Pakistan's first big-budget action film
The Islamabad premiere of the much anticipated film Waar was a rare night of celebrity and glamour in the Pakistani capital.
The red carpet was littered with big-name stars, well-known politicians and fashionable socialites.
Waar – which means "to strike" in Urdu - is the country's first big-budget action film.
It's based on the real-life events following a 2009 attack on a top police academy by the Taliban.
The multi-million-dollar film is one of at least 21 feature-length film releases this year and is widely seen as part of a revival of Pakistan's struggling film-making industry.
Pakistani cinema, known as Lollywood, after the eastern city of Lahore where it was historically based, has steadily declined since the late 1970s.
It was during that time the then military ruler, General Zia ul-Haq, launched an Islamisation agenda that introduced a rigid censorship code, all but ending what has been described as the "golden era" of the industry.
Back then more than 200 Pakistani films were made annually, today it is less than one-fifth of that.
Adding to the challenges, from a peak of 700 cinemas operating across the country, that number is now just under 200.
Shaan Shahid, lead actor of Waar, says the film has the potential to dramatically change the industry which has struggled for decades.

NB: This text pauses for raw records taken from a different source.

{"compound": "cubic Sn3As4", "space_group": "P-43m", "method": "DFT-LDA", "volume per atom [A^3/atom]": 26.2}
{"compound": "cubic CoFe", "space_group": "Pm-3m", "measured": "volume 11.66 Å³/atom (diffraction)", "method": "GGA-PBEsol", "volume per atom [A^3/atom]": 10.9}
{"compound": "tetragonal CdHgTe2", "space_group": "P4/mmm", "system": "[001] axis strained uniaxially by -0.75%", "method": "PET-OMat-S (machine-learned potential)", "volume per atom [A^3/atom]": 28.8}
{"compound": "InGa2N3", "space_group": "Cm", "method": "GGA-PBEsol", "volume per atom [A^3/atom]": 12.7}
{"compound": "orthorhombic SiO2", "space_group": "Cmcm", "system": "(100)-plane biaxial strain: -0.5%", "measured": "unstrained SiO2 (P3221): volume 12.56 Å³/atom (diffraction)", "method": "PET-OMAD-S (machine-learned potential)", "volume per atom [A^3/atom]": 18.9}
{"compound": "rhombohedral CuSbC2O6", "space_group": "R-3", "system": "under 3 GPa", "method": "PET-MAD-S 1.6 (machine-learned potential)", "volume per atom [A^3/atom]": 10.9}
{"compound": "tetragonal WMoO6", "space_group": "P4mm", "method": "DFT-LDA", "volume per atom [A^3/atom]": 13.6}
{"compound": "monoclinic Ge3Si3N8", "space_group": "C2", "method": "GGA-PBEsol", "volume per atom [A^3/atom]": 10.4}
{"compound": "InGa2As3", "space_group": "P3m1", "method": "r2SCAN+rVV10", "volume per atom [A^3/atom]": 24.4}
{"compound": "monoclinic SrMg2Al2", "space_group": "Cm", "method": "PET-OMat-S (machine-learned potential)", "volume per atom [A^3/atom]": 26.0}
{"compound": "B2 CsH", "measured": "CsH (Fm-3m): volume 32.40 Å³/atom (diffraction)", "method": "GGA-PBE", "volume per atom [A^3/atom]": 28.7}
{"compound": "monoclinic Hf2Pt2S7Se", "space_group": "Cm", "method": "PET-OMat-S (machine-learned potential)", "volume per atom [A^3/atom]": 21.8}
{"compound": "orthorhombic TaCoCu", "space_group": "Imma", "method": "EAM (force field)", "volume per atom [A^3/atom]": 13.2}
{"compound": "monoclinic SnSi3O8", "space_group": "C2/m", "method": "revTPSS", "volume per atom [A^3/atom]": 8.9}
{"compound": "CsMgF3", "space_group": "Pm-3m", "system": "+0.8% biaxial strain in the (001) plane", "method": "GGA-PBEsol", "volume per atom [A^3/atom]": 14.7}
{"compound": "Cs2AgTaS4", "space_group": "Fddd", "measured": "volume 32.40 Å³/atom (diffraction)", "method": "MACE-MPA-0 (machine-learned potential)", "volume per atom [A^3/atom]": 34.5}
{"compound": "tetragonal YBiO4", "space_group": "I4_1/amd", "method": "MACE-MPA-0 (machine-learned potential)", "volume per atom [A^3/atom]": 16.2}
{"compound": "monoclinic NbSb2", "space_group": "C2/m", "system": "(010)-plane biaxial strain: +1.6%", "measured": "unstrained NbSb2 (C2/m): volume 22.25 Å³/atom (130 K, diffraction)", "method": "r²SCAN", "volume per atom [A^3/atom]": 23.4}
{"compound": "tetragonal BaPbHf2O6", "space_group": "P4/mmm", "system": "(001)-plane biaxial strain: +1.6%", "method": "GGA-PBEsol", "volume per atom [A^3/atom]": 14.4}
{"compound": "trigonal NiPtAsI", "space_group": "P3m1", "system": "under 2 GPa", "method": "GGA-PBE", "volume per atom [A^3/atom]": 19.6}
{"compound": "monoclinic La2OSe2", "space_group": "P2_1/c", "method": "PET-MAD-S 1.6 (machine-learned potential)", "volume per atom [A^3/atom]": 24.6}
{"compound": "trigonal Al3B5As8", "space_group": "P3m1", "method": "r2SCAN+D3(BJ)", "volume per atom [A^3/atom]": 16.7}
{"compound": "tetragonal AlScN2", "space_group": "P4/mmm", "method": "RPBE", "volume per atom [A^3/atom]": 10.4}
{"compound": "Cd5S3Se2", "space_group": "R3m", "system": "+2% biaxial strain in the (0001) plane", "method": "r²SCAN", "volume per atom [A^3/atom]": 27.3}
{"compound": "rhombohedral Pt3Se4S2", "space_group": "R3", "method": "PBE+D3(BJ)", "volume per atom [A^3/atom]": 19.0}
{"compound": "orthorhombic Ga4AsSb3", "space_group": "Pmm2", "method": "r²SCAN", "volume per atom [A^3/atom]": 27.2}
{"compound": "hexagonal AuC6", "space_group": "P6/mmm", "method": "optB88-vdW", "remark": "doubtful: it relaxed to a cell whose proportions differ from the given one's by over 8%", "volume per atom [A^3/atom]": 13.6}
{"compound": "cubic perovskite BaTiO3", "system": "(001)-plane biaxial strain: +2%", "measured": "unstrained BaTiO3 (Pm-3m): volume 12.86 Å³/atom (diffraction)", "method": "rigid-ion Morse (force field)", "volume per atom [A^3/atom]": 13.1}
{"compound": "monoclinic InAlGa2As2Sb2", "space_group": "Pm", "method": "GGA-PBEsol", "volume per atom [A^3/atom]": 27.0}
{"compound": "CuPt-ordered InGaSb2", "space_group": "R3m", "method": "PET-OMat-S (machine-learned potential)", "volume per atom [A^3/atom]": 33.3}
{"compound": "Pt2Ni2SiGe3", "space_group": "Pm", "system": "+1.5% biaxial strain in the (001) plane", "method": "PET-OMat-S (machine-learned potential)", "volume per atom [A^3/atom]": 15.1}
{"compound": "tetragonal Li2MnCoP2", "space_group": "P-4m2", "system": "(001)-plane biaxial strain: +0.5%", "method": "GGA-PBEsol", "volume per atom [A^3/atom]": 13.3}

"I really feel that with the release of Waar, the Pakistani film industry has arrived. We've received a lot of support making this movie and I think it will inspire young filmmakers to come out and make their own movies," he said.
Waar is one of around two dozen Pakistani film releases this year - including Zinda Bhaag - the country's first entry to the Academy Awards' foreign-language category in 50 years.
Many see this as an encouraging sign that the industry has turned a corner. But one of the main challenges facing Pakistani film-makers is being able to raise enough money to fund their projects.
Film-making is expensive, and with audiences mainly limited to a handful of major cities, it is not always easy to turn a profit.
Iram Praveen Bilal, a Pakistani film-maker, believes it will take at least four to five years before the film industry becomes lucrative to investors.
"In India, if you are investing, you can recoup the money on opening weekend for certain budgets. You can't say that about Pakistan cinema. You need a certain film of a certain budget of a genre that you know that the public will watch."
It is a gamble the makers of Waar are no doubt hoping will pay off with record box-office receipts.